C5 - Exercise Sheet

Here you find the exercise sheet for chapter 5: “Regression Models”

Getting ready

Task 1

Create an R project for solving this Exercise Sheet.

Task 2

Download the csv-file SSRC_data.csv and the R script SSRC_C5_template.R and put it in the R project folder you created in Task 1.

Task 3

Open the SSRC_C5_template.R R Script.

Task 4

Load the tidyverse package.

Task 5

Use the read.csv() command to load the SSRC data into R and call the respective data object SSRC_data.

Task 6

Get a first impression of the dataset by checking out the dataset using the str() command.

Task 7

Transform the three categorical variables in the dataset into factor variables. Make sure that the levels of the physical_activity_level and education_level variables are ordered in a reasonable way. (You learned how to do that in chapter 2)

Linear Regression

Task 8

Analyze the relationship between age and bmi by fitting a linear regression model with the variable bmi as dependent variable and age as independent variable. Call this model lm_mod_restricted. Use the summary() command to check out the results.

Task 9

Estimate a linear regression model with bmi as dependent variable and all other variables in the SSRC data set as independent variables. Call this model lm_mod_full. Use the summary() command to check out the results.
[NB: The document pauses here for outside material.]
"C–O 2.03 Å", "log10_prefactor": 13.8}, {"step": "HCHO* → HCHO(g)", "rev-vdW-DF2": [1.39, 1.39, 3.1, 5.5, 7.2], "r²SCAN+rVV10": [1.61, 1.61, 0.8, 3.6, 5.6], "optB88-vdW": [1.36, 1.36, 3.5, 5.8, 7.4], "RPBE": [0.59, 0.59, 11.7, 12.6, 13.1], "log10_prefactor": 17.8}]}, "the_precursor_alone": {"about": "One dose and purge of the precursor on the clean face at 400 °C, in rev-vdW-DF2's simulation.", "gases_given_off_less_taken_up_per_nm2": {"RuOF4(g)": -13, "RuF4(g)": 11, "RuOF3(g)": 1.0, "O2(g)": 0.061}, "left_on_each_nm2": {"O*": 12, "F*": 4.1}, "doubt": "For its gases to leave at 400 °C, the model's crowding has to weaken their binding: RuF4's by at least 1.4 eV and RuOF3's by at least 1.8 eV. On a real face they may stay, or react in another way.", "one_of_its_routes": "RuOF4(g) → RuF4(g) + O*", "steps": [{"step": "RuOF4(g) → RuOF4*", "values": "as above"}, {"step": "RuOF4* → RuF4* + O*", "values": "as above"}, {"step": "RuF4* → RuF4(g)", "rev-vdW-DF2": [4.07, 4.07, -24.4, -17.0, -11.8], "r²SCAN+rVV10": [4.28, 4.28, -26.6, -18.8, -13.4], "optB88-vdW": [4.19, 4.19, -25.6, -18.0, -12.7], "RPBE": [2.42, 2.42, -6.8, -2.5, 0.6], "log10_prefactor": 18.8}]}, "by_thermodynamics": {"about": "Each reactant's most favourable overall reaction by itself or with the film, whatever its rate, among the calculated solids and this network's gases, by rev-vdW-DF2's free energy at 300 °C.", "RuOF4": {"reaction": "1/2 Ru(s) + RuOF4(g) → 1/2 RuO2(s) + RuF4(g)", "electronic energy, and free energy at 200, 300 and 400 °C with each gas at 1 bar, in eV": {"rev-vdW-DF2": [0.01, -0.09, -0.11, -0.13], "r²SCAN+rVV10": [-0.68, -0.78, -0.8, -0.82], "optB88-vdW": [-0.16, -0.26, -0.28, -0.3], "RPBE": [0.09, -0.01, -0.03, -0.05]}, "agreement": "The functionals agree on the sign at 300 °C, where they differ by up to 0.77 eV, or 252% of its mean size."}, "HCHO": {"reaction": "HCHO(g) → 1/2 CO2(g) + 1/2 CH4(g)", "electronic energy, and free energy at 200, 300 and 400 °C with each gas at 1 bar, in eV": {"rev-vdW-DF2": [-1.35, -1.21, -1.19, -1.17], "r²SCAN+rVV10": [-1.45, -1.31, -1.29, -1.28], "optB88-vdW": [-1.33, -1.19, -1.17, -1.15], "RPBE": [-1.36, -1.22, -1.21, -1.19]}, "agreement": "The functionals agree on the sign at 300 °C, where they differ by up to 0.12 eV, or 10% of its mean size."}}, "decomposition_in_the_gas": {"method": "Single points in Gaussian bases in our DFT code, on PBE0-D3(BJ) structures, for the single steps that a search with the learned potential OrbMol-v2 found likeliest. Saddles have transition-state theory's rates, and bonds that break without one a ceiling, from rejoining at every collision. The rates are for 10 Pa of the vapour in 100 Pa of N2, and are forward ones alone, so less is lost where the products rejoin. Surfaces, chains and routes of several steps aren't counted, and can be far faster. Against 5 measured rates of silanes' and aluminium alkyls' eliminations at high pressure, the rates were off by a mean factor of 18.1 in ωB97M-V, 19.8 in PBE0-D3(BJ) and 86.0 in r²SCAN-D4. As free-energy barriers, in ωB97M-V, 8 differences between them of over 0.2 eV (0.68 on average) were 29% off, and 100% had the right sign. So ωB97M-V missed our pass mark (tenfold, with differences under 50% off and 85% right in sign). No transition metal's rate was checked, nor the slowing at low pressure. These rates aren't in the simulation.", "RuOF4": {"fastest_at_400_°C": "RuOF4 → RuOF3 + F", "log10 of a ceiling on the calculated channels' forward rate per second at 200, 300 and 400 °C": {"ωB97M-V": [-12.8, -8.1, -4.8], "PBE0-D3(BJ)": [-13.3, -8.5, -5.2], "r²SCAN-D4": [-17.9, -12.1, -8.2], "ωB97M(2)": [-15.1, -9.9, -6.4], "CCSD(T)": [-14.0, -9.0, -5.7]}}, "HCHO": {"fastest_at_400_°C": "HCHO → CO + H2", "log10 of the calculated channels' forward rate per second at 200, 300 and 400 °C": {"ωB97M-V": [-27.2, -20.6, -16.0], "PBE0-D3(BJ)": [-26.6, -20.1, -15.5], "r²SCAN-D4": [-25.1, -18.9, -14.5], "ωB97M(2)": [-28.1, -21.3, -16.5], "CCSD(T)": [-27.1, -20.5, -15.9]}}}}, "simulated_growth": {"about": "Simulated every 25 °C. Growth is the metal's atoms a nm² in the last cycle, and counts from 0.15. It's unlimited, as in chemical vapour deposition, if it's over 30 or if a dose of the precursor by itself still deposits over a quarter as much after 200 to 1,600 s of it, on the shared steps, which lack any traps that this cycle's add. That deposit may then still be changing, by tenfold or more. What one reactant deposits otherwise is named at about that share, and etching is a net loss of the metal. Such rates assume an endless supply of gas. Self-limited growth needn't be saturated, since the cycle may clear the residues that stop a reactant by itself: in one such cycle, a tenfold dose of Al(CH3)3 gave 2 to 7 times as much Al at 300 to 500 °C. A window is where growth is self-limited, the metal's share of the deposit is within 9 at.% of the film's, the precursor doesn't go on depositing with its residues, and no foreign solid is named. One is named only if it's favoured at the end of every dose (in unlimited growth, of the precursor's), among the elements and the incomplete set of compounds, nearly all binary, that were calculated. The face also has to hold over one atom a nm² of each of its foreign elements, even if only in whole ligands, so a solid may be favoured within a window too. Of several, the one that gains most for each of its atoms is named, though another may be more stable. That test can rest on a trace of adatoms, whose chemical potential is numerically unsure by 0.3 eV or more, and which may be far too few for that solid to grow. All four functionals put every checked deposition from a halide, a carbonyl or RuO4 too far uphill, by about half of its enthalpy's mean size, so a lack of growth, or etching, may be false even where they agree.", "doubt": "Its outcome depends on steps whose tops weren't found. RuF4 (which is assumed to be as volatile as RhF4) or RuOF3 (which is assumed to be as volatile as MoOF3) leaves as fast as its vapour pressure in the model allows at 75 to 125 °C in rev-vdW-DF2; 150 to 200 °C in r²SCAN+rVV10; 125 to 175 °C in optB88-vdW. That rate is an upper bound, and the pressure can be several powers of ten off, so any etching, onset or end of growth there is unsure. Up to 400 °C the film is etched as RuOF3 (which is assumed to be as volatile as MoOF3) in only some functionals (350 to 400 °C in RPBE), so that may be their error. At 100 °C in rev-vdW-DF2 the face grows under a layer of RuF3*, whose volatility is assumed and whose size is rough, so that growth may be false. Whether rev-vdW-DF2 has a window rests on which adsorbates are assumed to crowd each other.", "rev-vdW-DF2": {"outcomes": {"50 to 75 °C": "no growth of Ru", "100 to 125 °C": "self-limited growth", "150 to 250 °C": "no growth of Ru, with solid RuO2 favoured", "275 to 325 °C": "no growth of Ru", "350 to 650 °C": "self-limited growth"}, "°C": [100, 150, 200, 250, 300, 350, 400], "Ru in a cycle": [1.7, 0, 0, 0, 0.021, 0.22, 0.77], "Ru from the precursor alone": [0, 0, 0, 0, 0, 0, 0], "at_75_°C_where_the_cycles_give_no_growth": {"left_on_each_nm2": {"H*": 5.3, "RuOF2*": 2.1, "RuOF4*": 1.5, "RuOF3*": 0.59}, "most_limiting_step": "RuOF* → RuO* + F*, in the dose and purge of HCHO. Its barrier on the bare face is 0.83 eV. Made ten times faster both ways, it raises the growth a few cycles later from 0.00012 to 0.0011, the most of 12 tried that pile up no residue. Over the last 20 of 200 more cycles the mean growth is 0.0024 with that haste, and 0.00031 without."}}, "r²SCAN+rVV10": {"outcomes": {"50 to 75 °C": "no growth of Ru", "100 to 150 °C": "no growth of Ru, with solid RuO2 favoured", "175 to 200 °C": "self-limited growth", "225 °C": "no growth of Ru, with solid RuO2 favoured", "250 to 325 °C": "no growth of Ru", "350 to 650 °C": "self-limited growth"}, "°C": [100, 150, 200, 250, 300, 350, 400], "Ru in a cycle": [0, 0, 2.4, 0, 0.016, 0.16, 0.81], "Ru from the precursor alone": [0, 0, 0, 0, 0, 0, 0], "where_the_layer_swings_from_cycle_to_cycle_so_that_the_last_ones'_mean_is_given": "250 °C", "at_150_°C_where_the_cycles_give_no_growth": {"left_on_each_nm2": {"H*": 3.9, "RuOF4*": 2.3, "RuOF3*": 1.6, "O*": 0.16}, "most_limiting_step": "RuF4* → RuF4(g), in the dose and purge of HCHO. Its barrier on the bare face is 4.28 eV. Made ten times faster both ways, it raises the growth a few cycles later from 0.002 to 0.57, the most of 13 tried that pile up no residue. Over the last 20 of 200 more cycles the mean growth is 0.57 with that haste, and 0.0021 without. The gas's vapour pressure may be what limits it."}}, "optB88-vdW": {"outcomes": {"50 to 100 °C": "no growth of Ru, with solid RuO2 favoured", "125 °C": "no growth of Ru", "150 to 175 °C": "self-limited growth", "200 to 350 °C": "no growth of Ru, with solid RuO2 favoured", "375 to 650 °C": "self-limited growth"}, "°C": [100, 150, 200, 250, 300, 350, 400], "Ru in a cycle": [0, 3.8, 0, 0, 0, 0, 0.93], "Ru from the precursor alone": [0, 0, 0, 0, 0, 0, 0], "at_125_°C_where_the_cycles_give_no_growth": {"left_on_each_nm2": {"RuOF3*": 2.7, "RuOF2*": 0.84, "O*": 0.17, "H*": 0.11}, "most_limiting_step": "RuF4* → RuF4(g), in the dose and purge of HCHO. Its barrier on the bare face is 4.19 eV. Made ten times faster both ways, it raises the growth a few cycles later from 0.11 to 1.2, the most of 7 tried that pile up no residue. Over the last 20 of 200 more cycles the mean growth is 0.68 with that haste, and 0.11 without. The gas's vapour pressure may be what limits it."}}, "RPBE": {"outcomes": {"50 to 325 °C": "no growth of Ru, with solid RuO2 favoured", "350 to 650 °C": "etching"}, "°C": [100, 150, 200, 250, 300, 350, 400], "Ru in a cycle": [0, 0, 0, 0, 0, -1.2, -1.6], "Ru from the precursor alone": [0, 0, 0, 0, 0, -0.017, -1.6], "still_changing_in_the_last_cycle": "325 °C", "at_325_°C_where_the_cycles_give_no_growth": {"left_on_each_nm2": {"F*": 7.6, "O*": 5.7}}}, "rev-vdW-DF2, if every adsorbate crowds every other": {"50 °C": "no growth of Ru", "75 to 450 °C": "no growth of Ru, with solid RuO2 favoured", "475 to 550 °C": "no growth of Ru", "575 °C": "etching, with solid RuO2 favoured", "600 to 650 °C": "self-limited growth"}, "rev-vdW-DF2, if a metal atom can join or leave the film with one halogen, as at a kink": {"50 °C": "self-limited growth, with solid RuO2 favoured", "75 to 125 °C": "self-limited growth", "150 to 225 °C": "no growth of Ru, with solid RuO2 favoured", "250 to 525 °C": "self-limited growth", "550 to 650 °C": "etching"}}, "one_simulated_cycle": {"about": "Cycle 3 of rev-vdW-DF2's simulation at 350 °C, on each nm². Only the largest amounts are given.", "doses": [{"dose": "RuOF4", "gases_given_off_less_taken_up": {"RuOF4(g)": -15, "RuF4(g)": 14, "RuOF3(g)": 1.1, "CO(g)": 0.29, "CF2O(g)": 0.0072, "O2(g)": 0.0071, "CO2(g)": 0.0053}, "left_after_its_purge": {"O*": 14, "F*": 2.0}}, {"dose": "HCHO", "gases_given_off_less_taken_up": {"HCHO(g)": -2700000, "H2(g)": 2700000, "CO(g)": 2700000, "CO2(g)": 13, "HF(g)": 2.0, "H2O(g)": 0.4}, "left_after_its_purge": {"CO*": 0.3}}]}, "simulated_window_up_to_400_°C": {"rev-vdW-DF2": "100 to 125 and 350 to 400 °C", "r²SCAN+rVV10": "175 to 200 and 350 to 400 °C", "optB88-vdW": "150 to 175 and 375 to 400 °C", "RPBE": "none", "agreement": "The functionals disagree on whether there is one.", "rev-vdW-DF2, if every adsorbate crowds every other": "none", "rev-vdW-DF2, if the steps whose tops weren't found have no barrier": "75 to 125 and 350 to 400 °C", "rev-vdW-DF2, if a metal atom can join or leave the film with one halogen, as at a kink": "75 to 125 and 250 to 400 °C", "caveat": "Within rev-vdW-DF2's window, a long dose of the precursor by itself favours solid RuO2. It might go on decomposing on that solid, which the model can't show, so a real window may end far lower.", "solids_within_a_cycle": "At 350 °C rev-vdW-DF2 favours solid RuO2 after RuOF4, by 0.37 eV an atom; and C after HCHO, by 0.33 eV an atom. The model keeps such atoms on top, for another dose to remove, so a real film may be less pure, or that solid."}}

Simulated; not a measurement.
{"formula": "CaHfO3", "space_group": "Pnma", "property": "relaxed structure and formation energy", "method": {"name": "r²SCAN", "program": "dft", "known_error": "On oxides and halides in our tests, it missed measured formation enthalpies by 0.07 eV per atom and volumes by 1% on average. Its competing phases and elements may have used any of our builds. Put on one zero, their energies agreed within 0.13 meV per atom in nine of ten, but about one magnetic run in fifty ended in another state."}, "notes": ["A learned potential took the relaxation's first steps, and DFT finished it. No distortion of lower symmetry was looked for, except any that an order of spins or orbitals brings, so the crystal may be unstable against one.", "The values with spin–orbit coupling rest on a further run, with no atom moved. All the others leave it out.", "The hull is built from a list of measured and predicted phases of these elements, in the same method. Most of those were relaxed by a learned potential and then loosely by DFT, which in a few left the potential's cell as it was.", "In our tests the cohesive energies of 22 transition metals missed by 0.4 eV per atom on average, and a compound carries its elements' errors in proportion.", "A label such as O1 counts that element's sites, in the structure's order.", "The formation energy is relative to fcc Ca, hcp Hf and O₂ molecules.", "The relaxed crystal is itself among the listed phases, one from the Materials Project.", "The gap in r²SCAN is typically 20 to 30% too narrow, by our tests."], "values": {"formation_energy_eV_per_atom": -3.654, "energy_above_hull_meV_per_atom": 0, "cohesive_energy_eV_per_atom": 7.05, "band_gap_eV": 5.04, "gap_is_direct": true, "least_direct_gap_eV": 5.04, "density_g_per_cm3": 6.98, "volume_Å3_per_atom": 12.69, "magnetic_order": "none", "formation_energy_with_spin_orbit_eV_per_atom": -3.652, "band_gap_with_spin_orbit_eV": 4.98, "least_direct_gap_with_spin_orbit_eV": 4.98, "dimensions_of_bonding": 3, "is_polar": false, "nearest_neighbours_Å": {"Hf–O": 2.08, "Ca–O": 2.33}, "neighbours": {"Ca": "8 O at 2.33 to 2.84 Å [1 more O at 3.32 Å]", "Hf": "6 O (4 at 2.08 and 2 at 2.09 Å) [HfO₆ octahedron]", "O1": "2 Hf at 2.09 Å (146° apart) and 2 Ca at 2.33 and 2.45 Å", "O2": "2 Hf at 2.08 Å (147° apart) and 3 Ca (1 at 2.36, 1 at 2.65 and 1 at 2.84 Å)"}, "shortest_distances_of_other_pairs_Å": {"Ca–Hf": 3.26, "Ca–Ca": 3.89, "Hf–Hf": 3.98}, "lowest_mixture_of_other_formulas": [{"formula": "Ca2HfO4", "space_group": "Pbam", "share_of_atoms": 0.583, "formation_energy_eV_per_atom": -3.527, "structure_is_from": "the Materials Project"}, {"formula": "Ca2Hf7O16", "space_group": "R-3", "share_of_atoms": 0.417, "formation_energy_eV_per_atom": -3.739, "structure_is_from": "the Materials Project"}], "energy_above_that_mixture_meV_per_atom": -38}, "measured": ["Measured: formation enthalpy -433 kcal/mol (298 K).", "Measured: formation enthalpy -3.687 eV/atom (298 K)."], "structure": {"cell": {"a": 5.734, "b": 7.969, "c": 5.555}, "sites": [["Ca", "4c", 0.0503, 0.25, 0.4869], ["Hf", "4a", 0, 0, 0], ["O", "4c", 0.4616, 0.25, 0.604], ["O", "8d", 0.2013, 0.555, 0.6987]], "relaxed_in": "r²SCAN", "before_relaxation": {"source": "a calculated one from the Materials Project", "space_group": "Pnma", "cell": {"a": 5.722, "b": 7.95, "c": 5.546}, "sites": [["Ca", "4c", 0.0503, 0.25, 0.4873], ["Hf", "4a", 0, 0, 0], ["O", "4c", 0.4636, 0.25, 0.6009], ["O", "8d", 0.2021, 0.5533, 0.6997]]}}, "notes_on_the_results": {"notes": ["Through its 8 O, Ca shares faces with 2 Hf, edges with 4 Ca and 4 Hf, and corners with 6 Ca and 2 Hf. Through its 6 O, Hf shares faces with 2 Ca, edges with 4 Ca, and corners with 2 Ca and 6 Hf (Hf–O–Hf 146 to 147°).", "Another structure of this formula, one built by analogy with a form of SrHfO₃, in space group Cmcm, lies 32 meV per atom above the crystal.", "No moments survive from a start with parallel spins.", "The band gap is direct, at Γ."]}, "run_times": {"relaxation_and_ground_state": ["r²SCAN single point, 3 runs (20 atoms): from 7 s (24 k-points) to 37 s (150 k-points) on 4 vCPUs, summing to 57 s.", "r²SCAN relaxation (20 atoms, 36 k-points, 4 steps): 16 s on 4 vCPUs (Intel Xeon).", "r²SCAN single point with band energies, 2 runs (20 atoms, 36 k-points): 19 s (bands at 70 k-points) and 47 s (bands at 9 k-points) on 4 vCPUs (AMD EPYC).", "r²SCAN+SOC single point with band energies (20 atoms, 24 k-points, bands at 12 k-points): 37 s on 4 vCPUs (Intel Xeon 6975P-C).", "Together these used 12 vCPU-minutes."]}}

Fitted Values and Residuals

Task 10

Use the lm_mod_full model you just fitted in task 9 to add the fitted bmi values to the SSRC dataset. Call this new variable bmi_fitted. Use the str() command to check out whether it worked.

Task 11

Calculate the residuals by substracting the fitted values from the true observed bmi values and add this residuals variable to the SSRC dataset. Check out whether it worked.

Task 12

Analyze the distribution of the residuals variable you created in task 11 with a histogram and a density plot.

Prediction

Task 13

Create a data frame with two observations and the four variables: age, gender, education_level and physical_activity_level. The first observation is a female person of age 28 who features both a high level of education and a high level of physical activity. The second observation is a male person of age 59 who features a medium level of education and a low level of physical activity. Call this data frame SSRC_data_new.

Task 14

Use the lm_mod_full model to predict the bmi for the two new observations described in Task 13.

Extracting Coefficients

Task 15

Extract the beta coefficients for the age variable from the lm_mod_full and the lm_mod_restricted model objects. Combine them in data frame that displays the two age coefficients nicely next to each other and where the columns are called full_model and restricted_model. Call this data frame age_coefficients and check it out after creating it.

Logistic Regression

Task 16

Create an indicator variable that equals one if the bmi of a person is larger or equal to 30 and zero otherwise. Add this variable to the SSRC dataset and call it obesity. (You can use the mutate() command in combination with the ifelse() command to do this in one line of code)

Task 17

Fit a logistic regression model with the obesity variable as dependent variable and age, gender, education_level and physical_activity_level as independent variables. Call this model logit_mod. Use the summary() command to check out the results.

Task 18

Predict the probability that the two new observations described in Task 13 are obese. You can reuse the SSRC_data_new dataframe. You can also use the type option of the predict() command to get the predicted probabilities directly. Just set type equal to “response”.